__Exercise description__.
Using the article on coal price cap compensation, answer these short questions.
(a) Near which town is the Bayswater power station?
(b) What is the price cap per tonne for black coal?
(c) How much could NSW generators receive, according to one NSW official?

__Text shown__.
::::::
Get all your news in one place.
100’s of premium titles.
One app.
Start reading
The Guardian - AU
The Guardian - AU
National
Peter Hannam and Josh Butler

Coal-fired power plants could receive bulk of price cap compensation, Treasury briefings suggest

Bayswater coal-powered thermal power station near the central NSW town of Muswellbrook
Smoke and steam rises from the Bayswater coal-powered thermal power station near the central NSW town of Muswellbrook. Photograph: David Gray/Getty Images

The Albanese government’s plan to compensate New South Wales and Queensland for imposing a cap on coal prices could run “significantly” above $500m with most of the money directed to coal-fired power plants, according to Treasury briefings.

The compensation for the $125 a tonne price cap for black coal is part of the package announced by the government on Friday to lower energy prices. There would be compensation for coalminers but the bulk of the money would be for power stations, sources say.

“The generators would get the lion’s share,” one of those briefed told Guardian Australia. “It could be significantly higher than $500m,” they said, with the figure possibly running to hundreds of millions of dollars more.

NSW generators could receive as much as $250m, one NSW official said. Black coal-fired power plants contract most of their coal at long-term rates below $125 but some contracts are above that price – hence the compensation.

The federal government has so far downplayed the potential of a big payment for those affected by the price cap on coal. The prime minister, Anthony Albanese, told the ABC on Monday “there’s nothing in the legislation” that provides compensation.

However, Albanese said if fossil fuel companies faced production costs above $125 a tonne “it is reasonable that there be payments made” to ensure continued supply.

The Nine newspapers reported on Sunday the government could spend up to $500m to compensate producers affected by the coal price caps.
::::::
__Source data__.
Task: estimate the r²SCAN result for cubic RbSrTiRuO6 (space group F-43m, no. 216).
Answer: formation energy from the elements -2.37 eV/atom

Task: estimate the r²SCANh result for orthorhombic Na3AgS2 (space group Ibam, no. 72).
Answer: calculated band gap 3.28 eV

Computed values

Compound & Space group & System & Method & Remark & Result & experiment \\
\hline
La6SnTe7 & No. 146 & - & r2SCAN+rVV10 & - & net spin moment 0.00 Bohr magnetons per atom & - \\
GeNa2S4Zn & No. 7 & - & DFT (r2SCAN) & - & formation energy from the elements -0.98 eV/atom & - \\
Cs5YBi4Te10 & C2/m & - & r2SCAN+rVV10 & - & bulk modulus B 29 GPa & - \\
AlCu2Pt4Zn & No. 65 & - & DFT (r2SCAN) & - & crystal density 15.08 g/cm³; formation energy ΔEcp relative to the most competing phases -8 meV/atom; atomisation energy per atom 5.04 eV/atom; DOS at EF 0.28 per eV per atom & - \\
Sn3GeO8 & P2/m & - & DFT (r2SCAN) & - & net spin moment 0.00 Bohr magnetons per atom & - \\
C14Cs2Te3 & No. 1 & - & r2SCAN+rVV10 & - & formation energy from the elements -0.18 eV/atom & - \\
KTl7U2O10 & P1 & N on O's site & the study of a defect (r2SCAN, against HSE06's band edges) & - & defect formation enthalpy at mid-gap EF under the growth conditions most favourable to the defect 3.18 eV & - \\
N20Sc4Zr15 & No. 166 & - & a learned potential, on a structure that the potential relaxed and DFT didn't & - & volume of the MLFF-optimized structure without DFT optimization 11.82 Å3/atom; MLIP formation energy (MLIP-relaxed structure, no DFT relaxation) -1.866 eV/atom; ML-potential decomposition energy (negative if stable, structure relaxed by the potential and not by DFT) 67 meV/atom & - \\
BCs3Ga2S4Te2 & No. 2 & - & r2SCAN+rVV10 & with most of the surface rearranged & Wulff shape flatness 1.55; area fraction of the dominant facet family in the Wulff shape 26 % & - \\
Bi11MnO11(SO3)6F & P1 & - & DFT (r2SCAN) & - & formation energy from the elements -1.38 eV/atom & - \\
PtGe2 & Cmce & - & DFT (r2SCAN) & - & volume per atom 17.5 Å3/atom & PtGe2 (Pnnm): volume 17.39 Å³/atom (diffraction) \\
Th2CF & R-3m & - & r2SCAN+rVV10 & - & shear elastic modulus 68 GPa; E 173 GPa & - \\
Br3Cd2Cl7Tl6(10-3) slab & No. 6 & - & r2SCAN+rVV10 & - & γ_surf 0.27 J/m^2 & - \\
Cd14SnTe16 & No. 121 & - & r2SCAN+rVV10 & - & crystal density 5.69 g/cm³; formation energy ΔEcp relative to the most competing phases 90 meV/atom; atomisation energy per atom 2.40 eV/atom & - \\
Mo3O12Rh2(100) slab & No. 60 & - & r2SCAN+U & - & adsorption energy for NH3 bound to a cationic metal or metalloid centre -2.37 eV & - \\
CuK15N16O16Si16 & No. 1 & treated as non-magnetic & DFT (r2SCAN) & - & volume per atom 13.5 Å3/atom & - \\
P4Pa3 & No. 220 & - & DFT (r2SCAN) & - & crystal density 9.52 g/cm³; formation energy ΔEcp relative to the most competing phases -27 meV/atom; atomisation energy per atom 6.03 eV/atom; DOS at EF 1.37 per eV per atom & - \\
Al2C9O4Si9 & No. 156 & - & r2SCAN+rVV10 & - & net spin moment 0.00 Bohr magnetons per atom & - \\
ZrO2 & Pbcn & O vacancy & the study of a defect in HSE06 (with r2SCAN's lattice and size correction) & - & EC − ED (HSE06) 1.68 eV; defect acceptor ionization energy EA − EV calculated with HSE06 5.34 eV; distance of the deepest anion-vacancy transition level from the closest band edge in HSE06 2.14 eV & - \\
Ba3Nb6Si4O26 & P-62m & - & DFT (r2SCAN) & - & crystal density 4.55 g/cm³; formation energy ΔEcp relative to the most competing phases -14 meV/atom; atomisation energy per atom 6.62 eV/atom & - \\
HgLi2PbTe4 & No. 121 & - & hybrid DFT (HSE06) & - & calculated band gap Eg 0.58 eV & - \\
LaNiO3 & No. 194 & - & DFT (r2SCAN) & - & net spin moment 0.00 Bohr magnetons per atom & - \\
LiSn2Te3(103) slab & No. 71 & - & r2SCAN+rVV10 & - & work function φ 4.77 eV & - \\
N7SbSi6 & No. 159 & - & hybrid DFT (HSE06) & - & calculated band gap Eg 3.56 eV & - \\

Task: estimate the DD-PBE0 on HSE06 geometries result for Pt on Si's site next to interstitial F in diamond cubic Si (Fd-3m) (charge 0, spin 1/2, about Cs symmetry, nucleus: Si with 4 Si at 2.36 Å, 5.93 Å from the atom with the most spin, mean of 2 alike) (remark: sensitive to the k-mesh; the isotropic part lacks core polarization).
Answer: ²⁹Si isotropic hyperfine coupling constant -29.0 MHz and b(²⁹Si) (A∥ = a + 2b) -4.20 MHz

Task: estimate the DD-PBE0 on HSE06 geometries result for As on Si's site next to a vacancy of Si in alpha-quartz SiO2 (P3221) (charge 0, spin 1/2, about C1 symmetry, nucleus: Si with 4 O at 1.60 to 1.62 Å, 3.6 Å from the atom with the most spin) (remark: the isotropic part lacks core polarization).
Answer: ²⁹Si isotropic hyperfine coupling constant -0.14 MHz and b(²⁹Si) (A∥ = a + 2b) -0.30 MHz

Q: What does PBEsol on HSE06 geometries give for the (C_Si–V_Si) defect complex in β-silicon nitride (P6_3/m) (charge 0, spin 1, about C1 symmetry, nucleus: Si with 4 N at 1.70 to 1.80 Å, 1.7 Å from the atom with the most spin) (remark: the ground state is unsure; the isotropic part lacks core polarization)?
A: The ²⁹Si isotropic hyperfine coupling constant is 11.2 MHz and the b(²⁹Si) (A∥ = a + 2b) is -0.73 MHz.

Q: What does DD-PBE0 on HSE06 geometries give for the (F_C–V_C) defect complex in 4H-silicon carbide (4H polytype, charge +2, spin 1/2, on the quasi-cubic site of C and the quasi-cubic site of C, about C1 symmetry, nucleus: Si with 2 C at 2.01 to 2.04 Å and 3 Si at 2.35 to 2.65 Å, 2.65 Å from the atom with the most spin) (remark: the isotropic part lacks core polarization)?
A: The ²⁹Si isotropic hyperfine coupling constant is 75.1 MHz and the b(²⁹Si) (A∥ = a + 2b) is -8.94 MHz.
First-principles data

| crystal | space group | case | functional | remark | surface energy per unit area [J/m2] |
|---|---|---|---|---|---|
| L12 Ni3Ge | - | (311) face, t_film = 6.4 Å | r2SCAN | - | 2.2 |
| tetragonal TaRh2 | #141 | (001) face, t_film = 17.9 Å | r²SCAN+SOC | doubtful: it includes the strain energy of another functional's geometry | 2.8 |
| orthorhombic ZnTiO3 | #36 | (110) face, t_film = 11.8 Å | PBEsol | - | 1.0 |
| wurtzite InN | #186 | (10-10) face, t_film = 6.1 Å | r2SCAN | - | 1.3 |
First-principles data

| compound | space group | case | theory | DOS within ~0.4 eV of EF [states/eV per atom] |
|---|---|---|---|---|
| MgHf12Al3 | P4/mmm | neutral Hf interstitial, 32-atom cell | r2SCAN | 0.834 |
Simulation summary

Q: What does hybrid DFT (HSE06) give for SnPTe3 (Pc)?
A: The computed direct band gap is 1.22 eV, the computed band gap including spin-orbit coupling is 1.00 eV and the computed minimum vertical band gap in the presence of SOC is 1.09 eV.

Task: estimate the DFT (r2SCAN) result for Mg3Pd2Ga4 (C2/m).
Answer: avg. Bader charge (Mg) 1.57 e, avg. Bader charge (Pd) -1.52 e and avg. Bader charge (Ga) -0.42 e

Q: What does DFT (r2SCAN) give for La3Ni2B2N3 (I4/mmm)?
A: The shear modulus is 71.6 GPa, the elastic modulus (E) is 186 GPa, the Poisson coefficient is 0.30, the ρ is 7.06 g/cc, the bulk modulus B is 152 GPa and the universal elastic anisotropy (AU) is 0.02.
As measured, it has a density of 6.942 g/cm³ (tetragonal, calculated from X-ray cell).

Task: estimate the DFT (r2SCAN) result for Bi3SiO7 (P63).
Answer: bulk resistivity times mean free path along the axis where the product is largest 216 ×10⁻¹⁶ Ω m² and spin polarization of the current -95 %

Q: What does DFT (r2SCAN) give for TaVCrRu (P4mm)?
A: The second-order elastic constant C11 is 470 GPa, the second-order elastic constant C12 is 134 GPa, the second-order elastic constant C13 is 151 GPa, the second-order elastic constant C33 is 478 GPa, the second-order elastic constant C44 is 79.3 GPa and the second-order elastic constant C66 is 87.5 GPa.

Q: What does DFT (r2SCAN) give for double perovskite strontium yttrium ruthenate?
A: The second-order elastic constant C11 is 232 GPa, the second-order elastic constant C12 is 129 GPa, the second-order elastic constant C13 is 93.8 GPa, the second-order elastic constant C22 is 233 GPa, the second-order elastic constant C23 is 80.3 GPa and the second-order elastic constant C33 is 278 GPa.

Q: What does DFT (r2SCAN) give for NbNiB2 (Pnma)?
A: The Im ε_inter at ħω = 3 eV is 15 and the Im ε_inter at ħω = 5 eV is 12.

Task: estimate the r2SCAN+rVV10 result for NH4CuWSe4 (P1).
Answer: CBM effective mass 2.10 m_e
::::::
__Response to the task__.
(a) Muswellbrook, in central NSW
(b) $125
(c) As much as $250m